Unlike bridge cameras, mirrorless cameras (or compact system cameras) do have interchangeable lenses, making them suitable for more advanced photographers. There are some important differences though.
DSLR cameras have a mirror which is used to show the viewfinder image, mirrorless cameras don’t have a mirror, which enables them to be smaller.
To compose a picture, DSLRs use an optical viewfinder, or you can see a Live View through the screen on the back. With a mirrorless camera you compose photos using the screen or an electronic viewfinder.
When was the DSLR first introduced?
In 1991 the first consumer model went on sale: the Kodak DSC 100 was customised and featured a Nikon F3 body.
As is usually the case with technology, the price stayed prohibitively high for a while, deterring all but the richest enthusiasts from buying one. But now you can pick one up for about £200-£300.
Who needs a DSLR?
Anyone who’s serious about photography. Smartphone and compact cameras have come on huge leaps in recent years, offering much better image quality than previously from a much smaller body than a DSLR.

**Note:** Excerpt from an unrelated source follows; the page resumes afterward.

Calculated properties

With PBEsol, we obtain for zinc on the Al sublattice at the Σ5 (210)[001] symmetric tilt grain boundary in L1₂-ordered Al3Sc (solute coverage 0.89 atoms/nm²) (remark: not checked against measurements) a segregation energy from the same sort of site in bulk Al3Sc (negative if bound) at the most stable site of -0.28 eV.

But they don’t have interchangeable lenses, which is the crucial advantage DSLRs still have. This means you can attach all kinds of different lenses for different purposes: macro for nature close-ups, wide-angle for landscapes, zoom for long distances, and so on. The downside is you’ll have to buy the lenses, and they don't come cheap. But no one ever said photography was a cheap hobby.